## Questions
1 > For each statement, answer yes or no according to the text on Captain Cook and May Day, and quote exactly the words that decide it: (a) The writer got the loaned book about Captain Cook back after the borrower died. (b) Mrs Cook's book gave a hamlet called Morton as Captain Cook's birthplace. (c) In ancient times, the maypole was a fertility symbol.
2 > By what name were the heavy drinking and boisterous activities known, according to the text on Captain Cook and May Day?

## Supplied text

>>>>>

I don’t think any of the records have revealed her name.

On the topic of Captain Cook, widely remembered in this region due to his links with Marton in Cleveland, Great Ayton and Staithes, I formerly owned a book about his adventures. It was a handsome volume written by his wife. An author who was an authority on Captain Cook asked if she could borrow it to undertake some research and so I loaned it to her – but never saw it again. When she died, I asked her executors to ascertain whether my book was packed ready to be sent to the auction rooms or a second-hand dealer, but there was no trace of it.

However, in her book, Mrs Cook suggested that Captain Cook was not born at Marton, as history suggests. Indeed, my Arthur Mee’s account of the North Riding of Yorkshire suggests he was born at Martin in Cleveland.

So far as I know, that village has never existed. However, Mrs Cook’s book stated he was born at a hamlet called Morton, which was near Marton and which was apparently shown on some older Ordnance Survey maps. My own maps and other sources have failed to confirm that Morton existed near Marton, but if James Cook was born in that hamlet in 1728, it will have long since vanished under the urban spread of Middlesbrough. Unless there are streets or locations bearing the name Morton instead of Marton?

Next Tuesday is May Day which has enjoyed centuries of festivities along with maypole dancing and other frolics on village greens.

There is no doubt the maypole has enjoyed something of a revival in recent times, despite 17th century Puritanical attempts to abolish the custom. They regarded maypole dancing as something we had inherited from the pagans; certainly, the practice had ancient origins and at one stage the celebrations became riotous and noted for heavy drinking and boisterous activities known as “Going A-Maying”.

In ancient times, the maypole honoured the colourful and newly-flowering trees in the month of May, but it was also a fertility symbol. Some maypole rites are thought to date to Celtic times when the pole was the symbol of a fertility goddess, with the colourful ceremonies being held in her honour.

<<<<<

## Data under study
>>>>>

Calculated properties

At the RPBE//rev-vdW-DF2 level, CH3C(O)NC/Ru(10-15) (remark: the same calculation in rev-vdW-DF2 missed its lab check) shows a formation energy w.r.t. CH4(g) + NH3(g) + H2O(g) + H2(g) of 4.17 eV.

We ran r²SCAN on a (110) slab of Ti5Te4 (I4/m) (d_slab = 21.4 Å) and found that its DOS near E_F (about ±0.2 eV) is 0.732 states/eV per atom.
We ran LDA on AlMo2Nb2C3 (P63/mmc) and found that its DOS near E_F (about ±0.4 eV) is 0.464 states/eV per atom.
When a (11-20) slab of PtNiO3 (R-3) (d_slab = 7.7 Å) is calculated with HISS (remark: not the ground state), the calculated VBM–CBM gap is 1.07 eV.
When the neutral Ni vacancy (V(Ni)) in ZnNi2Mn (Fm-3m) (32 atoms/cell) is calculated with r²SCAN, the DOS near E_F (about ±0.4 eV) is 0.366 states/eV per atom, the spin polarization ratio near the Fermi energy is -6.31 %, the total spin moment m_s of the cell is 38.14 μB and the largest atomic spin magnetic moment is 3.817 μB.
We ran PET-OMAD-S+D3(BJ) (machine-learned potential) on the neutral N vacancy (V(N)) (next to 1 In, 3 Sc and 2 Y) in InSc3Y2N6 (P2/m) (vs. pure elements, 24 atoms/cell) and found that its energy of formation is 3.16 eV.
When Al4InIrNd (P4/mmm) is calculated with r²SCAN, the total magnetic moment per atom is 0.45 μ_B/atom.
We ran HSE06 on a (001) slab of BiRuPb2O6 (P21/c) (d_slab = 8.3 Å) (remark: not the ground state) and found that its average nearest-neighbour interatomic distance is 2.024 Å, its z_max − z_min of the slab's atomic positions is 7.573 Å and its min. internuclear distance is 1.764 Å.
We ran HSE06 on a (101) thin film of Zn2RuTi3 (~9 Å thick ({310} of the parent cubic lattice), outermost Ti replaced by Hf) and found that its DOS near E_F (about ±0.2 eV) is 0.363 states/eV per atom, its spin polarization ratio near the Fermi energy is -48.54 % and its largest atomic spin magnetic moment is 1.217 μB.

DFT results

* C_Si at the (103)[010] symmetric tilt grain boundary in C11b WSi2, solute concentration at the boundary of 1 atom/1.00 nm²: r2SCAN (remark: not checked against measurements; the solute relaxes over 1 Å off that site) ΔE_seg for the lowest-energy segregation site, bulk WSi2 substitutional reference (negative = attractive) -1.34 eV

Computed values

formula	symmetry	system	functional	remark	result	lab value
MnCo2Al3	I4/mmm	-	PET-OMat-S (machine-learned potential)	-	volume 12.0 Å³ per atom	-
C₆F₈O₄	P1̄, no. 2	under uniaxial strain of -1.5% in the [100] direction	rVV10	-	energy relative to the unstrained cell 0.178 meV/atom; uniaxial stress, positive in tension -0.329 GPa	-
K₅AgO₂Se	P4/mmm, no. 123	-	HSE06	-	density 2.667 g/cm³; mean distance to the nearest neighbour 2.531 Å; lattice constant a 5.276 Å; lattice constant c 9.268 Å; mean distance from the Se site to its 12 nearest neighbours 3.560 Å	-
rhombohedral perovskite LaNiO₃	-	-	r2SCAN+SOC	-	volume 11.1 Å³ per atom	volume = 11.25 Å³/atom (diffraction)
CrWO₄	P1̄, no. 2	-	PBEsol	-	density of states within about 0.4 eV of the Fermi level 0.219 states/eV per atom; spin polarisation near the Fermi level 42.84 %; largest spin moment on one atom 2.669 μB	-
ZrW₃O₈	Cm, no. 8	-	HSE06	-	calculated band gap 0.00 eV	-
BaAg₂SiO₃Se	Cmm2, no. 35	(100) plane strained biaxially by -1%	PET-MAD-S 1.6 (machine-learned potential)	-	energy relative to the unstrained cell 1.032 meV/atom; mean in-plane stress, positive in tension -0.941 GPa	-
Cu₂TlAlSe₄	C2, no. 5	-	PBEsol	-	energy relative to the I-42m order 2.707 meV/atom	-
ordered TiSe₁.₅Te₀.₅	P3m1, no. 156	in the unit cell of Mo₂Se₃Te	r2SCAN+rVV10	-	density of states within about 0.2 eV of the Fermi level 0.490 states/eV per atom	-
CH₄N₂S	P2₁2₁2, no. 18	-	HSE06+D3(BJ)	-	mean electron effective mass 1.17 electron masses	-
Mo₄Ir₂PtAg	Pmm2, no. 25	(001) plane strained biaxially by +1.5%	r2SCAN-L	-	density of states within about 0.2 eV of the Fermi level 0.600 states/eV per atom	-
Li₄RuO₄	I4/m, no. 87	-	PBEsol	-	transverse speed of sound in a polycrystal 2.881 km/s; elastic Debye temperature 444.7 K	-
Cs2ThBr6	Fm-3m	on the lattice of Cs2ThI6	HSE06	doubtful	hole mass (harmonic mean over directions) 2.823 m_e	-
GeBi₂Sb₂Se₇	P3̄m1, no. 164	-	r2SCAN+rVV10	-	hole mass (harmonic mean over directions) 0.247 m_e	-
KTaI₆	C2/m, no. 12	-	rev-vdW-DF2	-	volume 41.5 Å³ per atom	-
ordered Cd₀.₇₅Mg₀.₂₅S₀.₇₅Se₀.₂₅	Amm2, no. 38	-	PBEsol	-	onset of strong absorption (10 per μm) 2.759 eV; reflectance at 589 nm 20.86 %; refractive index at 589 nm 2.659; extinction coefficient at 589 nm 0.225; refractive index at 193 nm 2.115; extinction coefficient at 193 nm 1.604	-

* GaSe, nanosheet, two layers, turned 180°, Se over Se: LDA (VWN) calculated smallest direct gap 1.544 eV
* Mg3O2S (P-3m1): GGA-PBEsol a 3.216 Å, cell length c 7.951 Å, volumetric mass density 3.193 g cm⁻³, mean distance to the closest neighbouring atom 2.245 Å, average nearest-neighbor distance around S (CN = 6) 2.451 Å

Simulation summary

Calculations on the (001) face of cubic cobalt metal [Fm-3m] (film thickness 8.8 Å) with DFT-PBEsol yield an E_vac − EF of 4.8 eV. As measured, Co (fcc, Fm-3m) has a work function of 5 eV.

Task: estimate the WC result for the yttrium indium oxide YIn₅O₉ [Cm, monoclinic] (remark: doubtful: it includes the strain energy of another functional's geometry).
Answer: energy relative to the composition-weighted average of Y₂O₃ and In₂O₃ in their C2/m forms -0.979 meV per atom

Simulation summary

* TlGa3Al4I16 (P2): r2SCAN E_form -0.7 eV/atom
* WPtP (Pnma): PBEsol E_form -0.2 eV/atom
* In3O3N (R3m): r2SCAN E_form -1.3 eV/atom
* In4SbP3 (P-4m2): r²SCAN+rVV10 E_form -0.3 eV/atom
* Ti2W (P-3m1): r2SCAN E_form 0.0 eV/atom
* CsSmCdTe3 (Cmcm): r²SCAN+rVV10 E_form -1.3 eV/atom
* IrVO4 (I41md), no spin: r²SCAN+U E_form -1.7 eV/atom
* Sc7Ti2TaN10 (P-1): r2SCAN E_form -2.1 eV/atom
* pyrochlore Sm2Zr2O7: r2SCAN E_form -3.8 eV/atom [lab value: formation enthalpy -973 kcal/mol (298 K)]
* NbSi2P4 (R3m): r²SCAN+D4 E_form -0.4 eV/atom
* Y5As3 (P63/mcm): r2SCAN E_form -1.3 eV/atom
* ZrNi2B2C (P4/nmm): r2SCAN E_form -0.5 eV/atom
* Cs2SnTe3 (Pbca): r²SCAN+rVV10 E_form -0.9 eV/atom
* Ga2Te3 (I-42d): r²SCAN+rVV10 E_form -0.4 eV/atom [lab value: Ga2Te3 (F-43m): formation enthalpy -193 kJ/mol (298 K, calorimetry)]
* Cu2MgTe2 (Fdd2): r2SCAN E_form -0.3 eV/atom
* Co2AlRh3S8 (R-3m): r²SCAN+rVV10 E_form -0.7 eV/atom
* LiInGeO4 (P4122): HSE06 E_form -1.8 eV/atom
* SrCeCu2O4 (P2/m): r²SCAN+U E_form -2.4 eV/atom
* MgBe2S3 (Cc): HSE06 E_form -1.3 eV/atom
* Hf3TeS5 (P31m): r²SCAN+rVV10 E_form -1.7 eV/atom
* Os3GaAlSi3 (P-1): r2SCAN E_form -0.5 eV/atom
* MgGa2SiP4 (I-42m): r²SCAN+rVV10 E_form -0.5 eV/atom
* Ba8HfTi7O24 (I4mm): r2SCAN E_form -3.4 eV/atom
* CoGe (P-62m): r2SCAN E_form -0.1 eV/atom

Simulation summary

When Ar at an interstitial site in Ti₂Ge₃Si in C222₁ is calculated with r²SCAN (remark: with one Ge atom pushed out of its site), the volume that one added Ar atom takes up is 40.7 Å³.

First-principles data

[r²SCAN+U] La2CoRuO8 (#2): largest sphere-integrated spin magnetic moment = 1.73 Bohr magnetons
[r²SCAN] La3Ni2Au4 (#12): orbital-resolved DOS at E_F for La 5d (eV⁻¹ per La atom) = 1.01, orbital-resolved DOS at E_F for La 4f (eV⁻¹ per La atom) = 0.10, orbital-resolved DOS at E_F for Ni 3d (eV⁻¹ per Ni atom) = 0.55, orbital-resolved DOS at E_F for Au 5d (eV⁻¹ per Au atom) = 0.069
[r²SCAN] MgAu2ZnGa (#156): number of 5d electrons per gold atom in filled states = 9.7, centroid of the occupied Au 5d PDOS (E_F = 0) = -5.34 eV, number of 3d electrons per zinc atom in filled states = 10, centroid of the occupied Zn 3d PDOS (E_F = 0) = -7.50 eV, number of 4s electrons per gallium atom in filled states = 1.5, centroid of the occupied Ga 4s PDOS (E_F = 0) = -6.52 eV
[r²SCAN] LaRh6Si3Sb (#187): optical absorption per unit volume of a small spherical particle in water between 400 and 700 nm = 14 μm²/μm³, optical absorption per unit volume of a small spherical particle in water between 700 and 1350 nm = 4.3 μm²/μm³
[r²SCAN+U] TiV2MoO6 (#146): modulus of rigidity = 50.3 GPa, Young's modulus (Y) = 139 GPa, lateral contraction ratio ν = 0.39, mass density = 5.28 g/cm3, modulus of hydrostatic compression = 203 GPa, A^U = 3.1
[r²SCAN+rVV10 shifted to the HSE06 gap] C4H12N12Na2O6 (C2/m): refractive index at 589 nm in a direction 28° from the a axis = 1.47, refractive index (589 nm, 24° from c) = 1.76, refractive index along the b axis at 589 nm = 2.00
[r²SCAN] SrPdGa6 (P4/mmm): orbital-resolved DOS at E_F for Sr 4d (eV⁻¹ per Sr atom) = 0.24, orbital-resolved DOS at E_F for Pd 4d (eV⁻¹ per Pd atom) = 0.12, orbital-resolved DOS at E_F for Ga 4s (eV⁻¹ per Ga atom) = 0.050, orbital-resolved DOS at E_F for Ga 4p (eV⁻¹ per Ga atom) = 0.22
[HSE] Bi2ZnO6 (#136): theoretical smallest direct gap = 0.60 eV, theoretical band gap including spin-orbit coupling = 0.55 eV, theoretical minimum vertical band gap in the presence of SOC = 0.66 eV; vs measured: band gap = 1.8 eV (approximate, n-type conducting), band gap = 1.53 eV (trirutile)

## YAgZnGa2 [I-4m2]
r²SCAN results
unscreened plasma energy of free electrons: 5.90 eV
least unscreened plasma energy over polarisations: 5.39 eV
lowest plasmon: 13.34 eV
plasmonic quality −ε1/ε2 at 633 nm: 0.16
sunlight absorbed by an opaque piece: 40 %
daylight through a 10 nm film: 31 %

<<<<<

## Response list
1 >
(a) No: "there was no trace of it"
(b) Yes: "Mrs Cook’s book stated he was born at a hamlet called Morton"
(c) Yes: "it was also a fertility symbol"

2 > “Going A-Maying”